> Oh but what about ORDERED queues? The only way to get ordered application of writes is to perform them one after the other.
This is another WTF. Talking about ordered queues is like talking about databases, because it's data that's structured. If you can feed data from concurrent sources of unordered data to a system where access can be ordered, you have access to a sorted data. You deal with out-of-order data either in the insertions or a window in the processing or in the consumers. "Write in order" is not a requirement, but an option. Talking about technical subjects on twitter always results in some mind-numbingly idiotic statements for the sake of 144 characters.
It would seem to me that naively, S3 charges $5 per million POST requests, so it's 10x worse than SQS's $0.40 per million.
Interesting. Can you expand on this? How do you ensure that only one worker takes a message from s3? Or do you only use this setup when you have only one worker?
Just because you can, doesn’t mean you should.
The Perl implementation was the original AFAIK.
https://metacpan.org/release/Directory-Queue/source/lib/Dire...
So how does one lock a message in s3? Does s3 have a "createIfDoesNotExistOrError"? I'm still having difficulty understanding how the proposed system avoids race conditions.
Say the outage results in a few million messages that need to be retried. Some subset of those few million will never succeed (aka they are “poisoned pills”). At the same time, new messages are arriving.
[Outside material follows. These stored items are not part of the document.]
Output of a DFT surrogate (not first-principles results):

Calculations on glassy titanium germanium oxide (Ti₀.₇₅Ge₀.₂₅O₂) with ML-r²SCAN (remark: a learned potential made the glass) yield an ε_s of 20.6.

Calculations on AgPtAsS₂ (space group Cmc2₁) with ML-HSE06 yield a predicted energy band gap of 0.64 eV.

Calculations on Sr₃Cr₂O₇ (space group Cmcm) with ML-HSE06 yield a predicted energy band gap of 2.17 eV.

With ML-r²SCAN+rVV10, we obtain for glassy lanthanum zirconium phosphorus oxide (Zr/(La+Zr+P) = 0.19, P/(La+Zr+P) = 0.12) (remark: a learned potential made the glass) a Young's modulus of elasticity of 83 GPa.

Calculations on Zn₃Ga (space group Pm3̄m) with ML-r²SCAN yield an elastic shear modulus of 14.2 GPa.

Calculations on NiSiAs (space group P4/nmm) with ML-r²SCAN yield an elastic shear modulus of 55 GPa.

Calculations on AlGeH₃CO₃ (space group R3̄) with ML-r²SCAN+D4 yield a K_0 of 29.7 GPa.

With ML-HSE06 on a learned potential's paths, we obtain for Mg vacancy diffusion in antifluorite Mg₂Si (ion charge: 2, path: the easiest) an activation barrier for hopping of 0.49 eV.

With ML-r²SCAN+rVV10 with HSE06 band edges, we obtain for vanadium (110) bonded to yttrium orthoaluminate (100) (orthorhombic perovskite type) a Schottky barrier height for electrons of 2.53 eV.

With ML-r²SCAN, we obtain for glassy silicon lanthanum titanium oxide (La/(Si+La+Ti) = 0.38, Ti/(Si+La+Ti) = 0.21) (remark: a learned potential made the glass) an ε_s of 15.0.

Calculations on the junction between strontium hafnate and Ba₀.₅Sr₀.₅ZrO₃, (001) orientation, at the in-plane lattice constant of LaScO₃ with an ML model of a dielectric-dependent hybrid + SOC (remark: this method failed a lab check) yield a band offset VBM(first layer) − VBM(second layer) of -0.02 eV.

With ML-r²SCAN+rVV10, we obtain for a two-layer Bi₂Se₃ slab (remark: this method failed a lab check) a work of separation W_sep of 0.287 J m⁻².

Calculations on interstitial Zn in ZnZrO3 (space group C2/m) (in the growth that favours it most) with ML-r²SCAN with HSE06 band edges (remark: further charges may be stable) yield a formation energy with the Fermi level at midgap of -0.07 eV.

Calculations on Cu2GeS3 (space group I4cm) with ML-r²SCAN yield a total (electronic + ionic) dielectric constant of 12.0.

Calculations on hafnium oxide with a GaTi overlayer, with 7 O/nm² at the interface with ML-r²SCAN (remark: a learned potential made the glass; this method failed a lab check) yield an effective work function of the metal on the dielectric of 4.06 eV.

With ML-r²SCAN and HSE06, we obtain for La₄MnOS₆ (space group P6₃mc) a total (electronic + ionic) dielectric constant of 23.2.

Calculations on glassy Ge–As–Sb–Te–Se (7 at.% Ge, 15 at.% As, 12 at.% Sb, 29 at.% Te and 37 at.% Se) with ML-r²SCAN+D3 (remark: a learned potential made the glass) yield an energy of formation per atom of -0.03 eV/atom.

With ML-r²SCAN+rVV10, we obtain for single-layer antimony telluride/zirconium silicon telluride an unrelaxed W_sep of 0.28 J m⁻².

With ML-r²SCAN, we obtain for the HfThSb(210) surface (space group Pnma) a meta-GGA (r2SCAN) adsorption energy for *F of -2.88 eV.

Calculations on MgSc2Se4 (space group C2/m) with ML-r²SCAN yield an ε_∞ of 7.34.

With ML-r²SCAN, we obtain for amorphous Mg46Si26Al21Ti7 oxynitride with 40% N (remark: a learned potential made the glass) a predicted bandgap energy with band tails included of 2.61 eV.

Calculations on Ca₂AuW (space group P4/mmm) with ML-r²SCAN yield a formation energy per atom of -0.15 eV/atom.

Calculations on a-Fe–Ge–P (84 at.% Fe, 6 at.% Ge and 10 at.% P) with ML-r²SCAN (remark: a learned potential made the glass; the modulus is about 15% above a fully relaxed glass's) yield a Young's modulus of elasticity of 140 GPa.

With ML-HSE06, we obtain for P on the Zn site in ZnSiP₂ (space group I4̄2d) (remark: further charges may be stable) a (1−/0) defect level above the top of the valence band of 1.60 eV.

ScOBr (scandium oxide bromide) in Pmmn, Se dopant on a Br site, in the growth regime where the defect forms most readily
functional: ML-r2SCAN+rVV10 with HSE06 band edges
remark: further charges may be stable
energy of formation for net charge +2 with the electron chemical potential at the VBM: -0.6 eV

Au1 Ge2 Pd9 in P4/mmm
functional: ML-DFT (r2SCAN)
resistivity × MFP along the best axis: 14 ×10⁻¹⁶ Ω m²

Al2 Au2 Pd1 in I4/mmm
functional: ML-DFT (r2SCAN)
total solar absorptance of an opaque surface: 29 %

Zn(0001) on Zr-ended ZrB2(0001) (aluminium diboride structure)
functional: ML-r2SCAN+rVV10
remark: this method failed a lab check
Young–Dupré contact angle: 0 deg

Ra5Ta4O15 in P-3m1, Ti on Ta's site, in the growth that favours it most
functional: ML-r2SCAN with HSE06 band edges
remark: further charges may be stable
energy of formation for net charge 0 with the electron chemical potential at the VBM: 1.2 eV

Br10 Cu1 Mn6 Sc6 Zr2 in Imm2
functional: ML-r2SCAN+rVV10
predicted E_g^SOC: 0.0 eV

Bi3 In1 Se6 in P21/m
functional: ML-r2SCAN+rVV10 shifted to the HSE06 gap
birefringence at 589 nm: 0.5

Bi1 Cu1 S2 in Pnma, P dopant on a S site
functional: ML-r2SCAN+rVV10 with HSE06 band edges
remark: further charges may be stable
donor ionization energy (+/0): 1.2 eV

Li1 Pa1 S4 Sn1 in Imma
functional: ML-r2SCAN with spin–orbit coupling
k-linear spin-splitting coefficient of the valence band: 0.000 eV Å

Al2 Cr1 Fe1 Rh2 Ti2 in P-4m2
functional: ML-DFT (r2SCAN)
μ_0M: 0.22 T

La2PdCuGe4 in Fddd
functional: ML-DFT (r2SCAN)
average sound speed v_avg: 2.9 km/s

Ga2 Mo1 O6 Zr1 in C2/c
functional: ML-r2SCAN+U
C66: 51 GPa

Cl6 Na1 Pb1 Rb1 in P312
functional: ML-r2SCAN+rVV10
m_h* (ab plane): 15 mₑ

Cr2 Mo1 V3 in R-3m
functional: ML-DFT (r2SCAN)
product of resistivity and electron mean free path along the least favourable axis: 14 ×10⁻¹⁶ Ω m²

Mo1 O4 Sn1 in P213
functional: ML-r2SCAN with spin–orbit coupling
spin-splitting parameter α of the conduction band: 0.214 eV Å

Pt7 Rh4 Ti1 in P-1
functional: ML-DFT (r2SCAN)
root-mean-square Fermi velocity: 2.8 ×10⁵ m/s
Machine-learning estimates

Ti2CoAs (space group P63/mmc) by ML-DFT (r2SCAN) → ħω of the lowest plasmon 18 eV
IrVSi (space group Pnma) by ML-DFT (r2SCAN) → ħω of the lowest plasmon 23 eV
Bi₂SnMg (space group I-42d) by ML-r2SCAN+rVV10 → ħω of the lowest plasmon 13 eV
Ca₆Ni₃Sb₄P₈Rh₉ (space group P-4m2) by ML-DFT (r2SCAN) → ħω of the lowest plasmon 17 eV
Al₄MgPd₃Y₂ (space group P-4m2) by ML-DFT (r2SCAN) → ħω of the lowest plasmon 14 eV
Zr₁₀B₄Ir₅Rh₅ (space group Pm) by ML-DFT (r2SCAN) → ħω of the lowest plasmon 15 eV
Ni₂La₃As₄ (space group C2/m) by ML-DFT (r2SCAN) → ħω of the lowest plasmon 15 eV
LiPt₂Sc₂ (space group P4/mbm) by ML-DFT (r2SCAN) → ħω of the lowest plasmon 11 eV
BiMgSb (space group P2₁/m) by ML-r2SCAN+rVV10 → ħω of the lowest plasmon 14 eV
Co2NiPtN (space group P4/mmm) by ML-DFT (r2SCAN) → ħω of the lowest plasmon 16 eV
Si4Pt3Zn (space group Pmm2) by ML-DFT (r2SCAN) → ħω of the lowest plasmon 20 eV
Ru₂VNb₃ (space group Cmmm) by ML-DFT (r2SCAN) → ħω of the lowest plasmon 11 eV
Ca2Ti4In3Sn (space group P-4m2) by ML-DFT (r2SCAN) → ħω of the lowest plasmon 13 eV
Sn₂Au₂Pd (space group Pmm2) by ML-DFT (r2SCAN) → ħω of the lowest plasmon 12 eV
SeNiSb (space group R-3m) by ML-DFT (r2SCAN) → ħω of the lowest plasmon 18 eV
CrV₆Al₁₅Ti₆C₂₁ (space group P2/m) by ML-DFT (r2SCAN) → ħω of the lowest plasmon 19 eV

Predictions of a model fitted to DFT for possibly hypothetical materials (not calculations)

crystal & symmetry & system & method & result \\
\hline
AlZn3GaS6 & Pma2 & at 300 K & ML-r2SCAN meta-GGA & k$_L$ (no isotope scattering) 11.4 W/m-K \\
tetragonal Hf1 Li4 Se4 & I-42m & calculated at 300 K & ML-r2SCAN meta-GGA & k$_L$ (no isotope scattering) 2.43 W/m-K \\
monoclinic As1 Ca2 In1 O6 & P2$_1$/c & calculated at 300 K & ML-r2SCAN meta-GGA & k$_L$ (no isotope scattering) 5.0 W/m-K \\
triclinic Au1 Hg1 Rb1 Sn1 Te4 & P-1 & - & ML-r2SCAN meta-GGA & r2SCAN-BTE orientationally averaged lattice thermal conductivity at 300 K in the isotopically pure limit 0.294 W/m-K \\
monoclinic N2 O7 Zr1 & P2$_1$/c & calculated at 300 K & ML-r2SCAN meta-GGA & k$_L$ (no isotope scattering) 0.88 W/m-K \\
tetragonal Ag1 Al1 Mg2 Te4 & I-42m & - & ML-r2SCAN meta-GGA & r2SCAN-BTE orientationally averaged lattice thermal conductivity at 300 K in the isotopically pure limit 3.08 W/m-K \\
rhombohedral Al1 O6 Tm3 & R-3 & calculated at 300 K & ML-r2SCAN meta-GGA & k$_L$ (no isotope scattering) 12.5 W/m-K \\
Sc2Ga3Co3O12 & Cm & at 300 K & ML-r2SCAN meta-GGA & k$_L$ (no isotope scattering) 21.3 W/m-K \\
Tl2GeTe3 & Pnma & temperature: 300 & ML-r²SCAN+rVV10 & r2SCAN-BTE orientationally averaged lattice thermal conductivity at 300 K in the isotopically pure limit 0.36 W/m-K \\
monoclinic In1 La2 Mg2 O8 Y1 & C2/c & calculated at 300 K & ML-r2SCAN meta-GGA & k$_L$ (no isotope scattering) 3.02 W/m-K \\
KGaSi3O8 & P-1 & - & ML-r2SCAN meta-GGA & r2SCAN-BTE orientationally averaged lattice thermal conductivity at 300 K in the isotopically pure limit 1.71 W/m-K \\
monoclinic Al4 Bi12 Co3 S21 Te6 & P2$_1$ & temperature: 300 & ML-r2SCAN meta-GGA & r2SCAN-BTE orientationally averaged lattice thermal conductivity at 300 K in the isotopically pure limit 0.68 W/m-K \\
Within ML-DFT-r2SCAN, the (0001) face of Sr2CdH6 in P-3m1, No. 164 (from the bulk band edges) is found to have a valence band maximum below the vacuum level of 3.69 eV.

Within ML-r²SCAN+rVV10, BaLaPb2S6 in P21/c is found to have an electron effective mass of 0.84 m₀.

Within an ML model of the study of adsorption in HSE06 (starting from r²SCAN's structures), the (100) face of SrGa2O4 in Pnma, No. 62 is found to have a F adsorption energy (HSE06) of 0.30 eV.

Within ML-DFT-r2SCAN, C8H5LiO4 in P2_1/c, No. 14 is found to have an estimated Eg of 2.83 eV.

Within ML-DFT-r2SCAN, Ca2WO5 in C2, No. 5 is found to have a ΔEf of -2.94 eV per atom.

Within ML-r²SCAN+rVV10, the monolayer SnSe2/Ag(111) interface is found to have a Wad (unrelaxed) of 1.04 J m-2.

a-Ti–Al–Zr–O (27.3 at.% Ti, 4.4 at.% Al, 2.4 at.% Zr and 65.9 at.% O) was studied in ML-r²SCAN with HSE06's shift (remark: a learned potential made the glass; this method failed a lab check), where its estimated Eg (Tauc) equals 4.06 eV.

Within ML-r²SCAN with HSE06 band edges, a barium self-interstitial in Ba2ZnN2 in I4/mmm, No. 139 (remark: further charges may be stable) is found to have a (+/0) CTL above the VBM of 1.25 eV.

the shcherbinaite-structured V2O5(001)–Pb(111) interface was studied in ML-r²SCAN+rVV10 (remark: this method failed a lab check), where its interfacial work of separation equals 0.70 J m-2.

Within ML-r²SCAN with HSE06 band edges, the GaN(0001)/Y5Si3 interface (remark: this method failed a lab check) is found to have an n-type Schottky barrier of 0.52 eV.

A neutral lanthanum vacancy in La5Pd4S in Immm, No. 71 (under lanthanum-rich conditions) was studied in ML-DFT-r2SCAN, where its defect formation enthalpy ΔHf equals 2.21 eV.

The (001) face of RhPtZn2 in P4/mmm, No. 123 was studied in ML-DFT-r2SCAN, where its electron work function equals 4.24 eV.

Q: What does ML-r²SCAN give for radium copper oxide (Ra2Cu2O3) [C2/m, #12]?
A: The electron effective mass is 0.77 electron masses.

{"compound": "CdZnCl4", "space_group": "C2/m", "method": "ML-r2SCAN+rVV10 shifted to the HSE06 gap", "direct absorption onset at α = 10 μm⁻¹ [eV]": 6.10}
{"compound": "Cs2ZnPu3S12", "space_group": "R-3m", "method": "ML-r2SCAN shifted to the HSE06 gap", "direct absorption onset at α = 10 μm⁻¹ [eV]": 1.51}
{"compound": "CrMnLaBa₃O₈", "space_group": "Amm2", "method": "ML-r2SCAN+U shifted to the HSE06 gap", "direct absorption onset at α = 10 μm⁻¹ [eV]": 3.98}
{"compound": "Ag₅ErSe₂S₂", "space_group": "P4₂/mmc", "method": "ML-r2SCAN shifted to the HSE06 gap", "direct absorption onset at α = 10 μm⁻¹ [eV]": 2.55}
{"compound": "Ag2CoCrF7", "space_group": "Imma", "method": "ML-r2SCAN+U shifted to the HSE06 gap", "direct absorption onset at α = 10 μm⁻¹ [eV]": 5.70}
{"compound": "C₁₆H₁₂CuZr₄O₄", "space_group": "C2/c", "method": "ML-r2SCAN+rVV10 shifted to the HSE06 gap", "direct absorption onset at α = 10 μm⁻¹ [eV]": 3.22}
{"compound": "C₁₈F₁₈CoN₄O₆", "space_group": "P1̄", "method": "ML-r2SCAN+rVV10 shifted to the HSE06 gap", "direct absorption onset at α = 10 μm⁻¹ [eV]": 4.38}
{"compound": "Hf₃O₄H₄", "space_group": "C2/m", "method": "ML-r2SCAN+U shifted to the HSE06 gap", "direct absorption onset at α = 10 μm⁻¹ [eV]": 4.75}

Output of a DFT surrogate for materials that may not exist

Q: What does ML-r2SCAN+rVV10 give for BaCuTe2 [P21/c]?
A: The magnetic moment is 0.00 Bohr magnetons per atom.

Q: What does ML-r2SCANh give for Ca3O3V [Cmcm, #63]?
A: The estimated lowest direct bandgap is 1.4 eV.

Compound  Symmetry  Method  Compression modulus [GPa]
Sc₃Hf₂Si₃  No. 193  ML-DFT (r2SCAN)  110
monoclinic SnZnZrLi₂O₅ (P2₁/m) was studied in ML-r2SCAN+rVV10 shifted to the HSE06 gap, where its predicted onset above band gap equals 0.48 eV.
Cu2Pd8Ge (Immm) was studied in ML-DFT (r2SCAN), where its rms Fermi velocity equals 4.0 ×10⁵ m/s.
Within ML-r2SCAN+rVV10, Pd(001)/N-terminated Ta₂N(0001) (ε-Fe2N structure) (remark: this method failed a lab check) is found to have a contact angle of 79 degrees.
Within ML-r2SCAN+rVV10, tetragonal BiAl₂Sb (P4̄m2) is found to have an elastic constant (C66) of 21 GPa.
Fd-3m CoCr2O4(100) on P4/nmm LaOBr(001) was studied in ML-r2SCAN+rVV10, where its interface dipole equals 0.3 eV.
monoclinic Cu₂CeRb₂Se₄ (C2/m) was studied in ML-DFT (r2SCAN), where its electron density of states mass equals 26 m_e.
Within ML-r2SCAN shifted to the HSE06 gap, orthorhombic Ag₄Ta₁₂K₂Te₁₁Se₂₂ (Imma) is found to have a direct absorption at 589 nm of 15 per μm.
Within ML-DFT (r2SCAN), BiPS4 (R3) is found to have a strongest infrared line of 541 cm-1.
Within ML-r2SCAN+rVV10 and r2SCAN, GeAs4Te7 (P-3m1) is found to have a hole polaron mass of 0.17 m_e.
monoclinic Tl₆ZrSeF₁₄ (Cm) was studied in ML-DFT (r2SCAN), where its density equals 6.9 g/cm³.
Within ML-DFT (r2SCAN), rhombohedral InCo₈Sc₃ (R3m) is found to have a spin polarisation at Fermi level of -56 %.
monoclinic Ru₂NbP₁₂ (C2/c) was studied in ML-DFT (r2SCAN), where its interband ε2 (2 eV) equals 12.
Ba2PtCu3Sn4 (P-4m2) was studied in ML-DFT (r2SCAN), where its lowest plasma frequency equals 2.8 eV.
Within ML-r2SCAN + spin-orbit coupling, Y6PtCl10 (P-1) is found to have a valence spin splitting coefficient α of 0.000 eV Å.
Within ML-r2SCAN+rVV10, monoclinic RuSbAs (C2/m) is found to have a states at Fermi level with spin-orbit coupling of 0.16 per eV per atom.
BiGa2O5 (P4/nmm) was studied in ML-r2SCAN+rVV10, where its longitudinal sound speed equals 5.5 km/s.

In your system, how do you maintain QoS for incoming messages as well as allow for the resolution of the few million retries while also preventing the poisoned pills from blocking the queue? How do you implement exponential backoff, which is the standard approach for this?
SQS gives you some simple yet powerful primitives such as the visibility timeout setting to address this scenario in a straightforward manner.
I guess if you're at the point where your engineering time to implement this + all of the features on top of it that you might need from SQS and future maintenance of this custom solution is cheaper than the cost of using SQS, and you have no other outstanding work that your engineering team should be doing instead, this is a viable cost optimization strategy.
But that's a whole lot of ifs, and with customers I've mostly worked with, they're far better served just using SQS.
I can't vouch for the queueing code but I believe it's quite robust too.
Any middle tiering of the data before it reaches the consumer, is still "the queue". You don't need to know the internals of SQS, anymore than a consumer need know the black box elements of how you collate the messages within your ad-hoc queue.